If he were a human (or a non-droid entity of some kind) he’d be the front-runner. (Is “he” correct? I always assumed all droids were guys, but maybe I’m just being a microaggressive white male).
He is loyal, compassionate, possesses a great deal of empathy, builds strong relationships with all species, and come on, he’s so damn adorable! In the Star Wars universe, everyone seems to know every language (except Finn, interestingly).
Unfortunately, we earthlings do not have that benefit. So every time BB-8 addressed us, we would need a translator. That’s a small price to pay for a ball of pure joy as president. BB-8 is basically your childhood dog with a ridiculously powerful OS. Does his policy really matter?
It seems America is just looking for someone they can believe in, and BB-8 has the trust of everyone he comes across.
She is the wisest character since Yoda – maybe more so, because let’s face it, that puppet was pretty crazy down the stretch. Maz seems to know every spirit and energy in the galaxy.
Somehow she got her hands on Luke’s old lightsaber, suggesting she knew Yoda. Yoda, the guy who basically nobody knew personally for several hundred years with the exception of Luke and Obi-Wan, seems to have given Maz a lightsaber. Talk about the art of the deal!
She knows about Han and Leia, the Knights of Ren, and the Force. She’s basically Wikipedia personified. The only reason she is ranked below the first three is her age, and older people tend not to get elected in this country. But I’m not sure she’s much older than Bernie Sanders.
Two black presidents in a row?

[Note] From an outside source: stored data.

When a 2D form of indium monosulfide is calculated with PW91+SOC, the ionization potential (IP) is 5.78 eV.
When Hf2Nb3SiCN3 in Imm2 is calculated with PBEsol, the near-Fermi-level density of states (DOS, window half-width ≈ 0.2 eV) is 0.471 states/eV per atom.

At the hybrid DFT (HSE06) level, Rh (space group P63/mmc, #194) ((0001) plane strained biaxially by -1%) shows a calculated band-gap energy of 0.0 eV. In the lab, unstrained Rh (phase not stated) shows a band gap of 0 eV (a metal, no gap).

According to hybrid DFT (HSE06), FePb2 (space group I4/mcm) has a calculated band-gap energy of 0.0 eV.

According to DFT (r2SCAN), YZrF6 (space group Fm-3m) (+0.5% uniaxial strain along [110]) has a calculated band-gap energy of 0.0 eV.

According to HISS, MgYGaO4 (space group Imma) has a calculated band-gap energy of 5.3 eV.

At the HISS level, BaAg2TiF8 (space group P2/m) shows a calculated band-gap energy of 4.5 eV.

According to hybrid DFT (HSE06), V4SnB2Se (space group P-6m2, #187) (with the lattice vectors of V4SnC2Se) has a calculated band-gap energy of 0.0 eV.

At the DFT (r2SCAN) level, PdIrGe2 (space group Pmc21, #26) shows a calculated band-gap energy of 0.0 eV.

According to DFT (r2SCAN), CuAgCdSnS4 (space group I-4, #82) has a calculated band-gap energy of 0.3 eV.

According to hybrid DFT (HSE06), Sn4SiGe5 (space group R3m) has a calculated band-gap energy of 0.0 eV.

At the HISS level, In2Al2As3Sb (space group R3m) (+1% uniaxial strain along [1-100]) shows a calculated band-gap energy of 0.6 eV.

At the hybrid DFT (HSE06) level, alpha-Mg2C3 ((001) plane strained biaxially by -3.6%) shows a calculated band-gap energy of 2.8 eV.

According to rVV10, TiPtS2Se2 (space group C2/m, #12) has a calculated band-gap energy of 0.0 eV.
Simulation summary

When tetragonal PtFeCo (No. 107) is calculated with PBE (remark: doubtful), the near-Fermi-level density of states (DOS, window half-width ≈ 0.2 eV) is 0.887 states/eV per atom.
Calculated properties

Within DFT-r2SCAN, BiSr<sub>4</sub>O<sub>7</sub> [No. 4] is found to have a total magnetic moment per atom of 0.08 Bohr magnetons per atom.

DFT results

PBEsol gives As1 Ca2 Cd1 Sb1 (space group Cmc21) a calculated E_g of 0.71 eV.
r2SCAN gives intermetallic IrNi4 (space group I4/m) a calculated E_g of 0.00 eV.
rSCAN gives the (110) surface of Mg2SSe (space group I-42d) (6.1 Å film) a calculated E_g of 3.25 eV.
HSE06 predicts that a slab cut parallel to the (110) plane of intermetallic Pt3Cu (~10 Å thick ({100} of the parent cubic lattice)) has a calculated E_g of 0.00 eV.
r2SCAN+D3(BJ) predicts that the zirconium sulfide ZrS2 (space group R-3m) has a calculated E_g of 1.08 eV. In the lab, ZrS2 (P-3m1) shows a band gap of 1.82 eV.
HSE06 predicts that a slab cut parallel to the (001) plane of intermetallic LaPtGa2 (slab thickness of about 9 Å, indexed in the ordered cell, Ga atoms nearest the surface replaced with Sn) has a calculated E_g of 0.00 eV.
HISS+SOC gives the (100) face of copper indium aluminum telluride Cu2InAlTe4 (space group I-4) (15.2 Å thick film) a calculated E_g of 1.85 eV.
HISS+SOC predicts that a (001)-oriented N4 O1 Sr8 surface (space group F-43m) (5.4 Å thick film) has a calculated E_g of 0.00 eV.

First-principles data

We ran MACE-MPA-0 (machine-learned potential) on Co3Pt4Cu (No. 123) and found that its bulk elastic modulus is 221 GPa.

When Hf2FeN (No. 160) is calculated with MACE-MPA-0 (machine-learned potential), the bulk elastic modulus is 127 GPa.

We ran MACE-MPA-0 (machine-learned potential) on Y3Co7Ru2 (R-3m) and found that its bulk elastic modulus is 136 GPa.

We ran EAM (force field) on CoNiCu2 (No. 187) and found that its bulk elastic modulus is 133 GPa.

When ZrCoNiCu (No. 47) is calculated with HSEsol, the bulk elastic modulus is 190 GPa.

When Fe2PtMn2Ni2 (No. 12) is calculated with MACE-MPA-0 (machine-learned potential), the bulk elastic modulus is 148 GPa.

When Sr4BaS5 (I4/m) is calculated with PET-MAD-S 1.6 (machine-learned potential), the bulk elastic modulus is 51 GPa.

We ran PET-OMat-S (machine-learned potential) on Pd2In3Bi (No. 42) and found that its bulk elastic modulus is 73 GPa.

Calculated properties

formula & symmetry & system & observed & theory & calculated minimum vertical band gap [eV] \\
\hline
rhombohedral Al1 In1 S4 Zn1 & R3m, No. 160 & - & - & PBE & 1.377 \\
β-AlGaO3 & C2/m, No. 12 & (100) surface, 11.8 Å thick & AlGaO3 (alloy, R-3c): band gap = 6.45 eV (film, XPS energy-loss onset) & PBEsol & 2.936 \\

Simulation summary

Calculations on the (1 1 1) facet of fcc ruthenium (11.0 Å thick film) with PET-OMAD-S (machine-learned potential) yield a surface formation energy of 2.49 J/m².

With DFT (LDA), we obtain for Hf2GeSi3N8 in Cm (remark: doubtful: it includes the strain energy of another functional's geometry) an enthalpy of formation of -1.36 eV/atom.

Calculations on a S-on-As substitution in InAlAsSb in R3m (1 in every 7 substituted) with DFT-PBEsol yield an energy of substitution of 0.21 eV.

With DFT-PBE, we obtain for CdPbO₂ in P2₁/m a calculated energy gap of 0.97 eV.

Finn (one of three African-Americans in the galaxy, apparently) has a murky past that could get him in trouble on the campaign trail.
Even if he didn’t kill anyone on Jakku, he was pretty much complicit with the operation. What did he think a bunch of storm-troopers under the command of Kylo Ren would do?
Still, under the mentorship of Han and Chewie, Finn grows over the course of the film from a neurotic ex-bad guy to a hero. He seems to have a working knowledge of the galaxy, though his familiarity with the Force is questionable. (“That’s not how the Force works!”)
Politics aside, I’d pay to see a spin-off where Finn and the “traitor”-shouting stormtrooper debate each other on the merits of the First Order.
Darth Vader cut off his son’s hand, but Kylo killed his own father. Much like his grandfather before him, he was trained to be a Jedi only to be seduced by a mysterious, evil entity.
Clearly, though, there is some good in Kylo. The look of remorse on his face after killing his father induced physical discomfort in me. It was painful.
Unfortunately, he has a ridiculous temper, and is hell-bent on destroying his uncle and the Jedi, something even the GOP front-runner would not approve. (And while we’re riffing, maybe the next Death Star designers should consider the front-runner’s wall idea. What is it with leaving the most important part of the ship unguarded?)
Above all, Kylo just wants to be loved. But presidents have to govern even if they are unloved, and when Kylo feels unloved, he destroys entire planetary systems.
Captain Phasma, General Hux, Supreme Leader Snoke:
They’re all unapologetically evil, and Phasma turns out to be surprisingly spineless. Hux would make Goebbels proud. Snoke seduced Kylo Ren and convinced him to destroy the Jedi. Phasma has a cool suit, General Hux is played by Domhnall Gleeson, who was in Ex Machina and played Bill Weasley, and Snoke is played by CGI-master Andy Serkis, a.k.a. Gollum.
Other than that, these three are pretty irredeemable.
So, if you find yourself wanting to stay home on Election Day, just write-in your favorite Star Wars character instead. But don’t stay home on Election Day. That’s exactly what the Sith would want.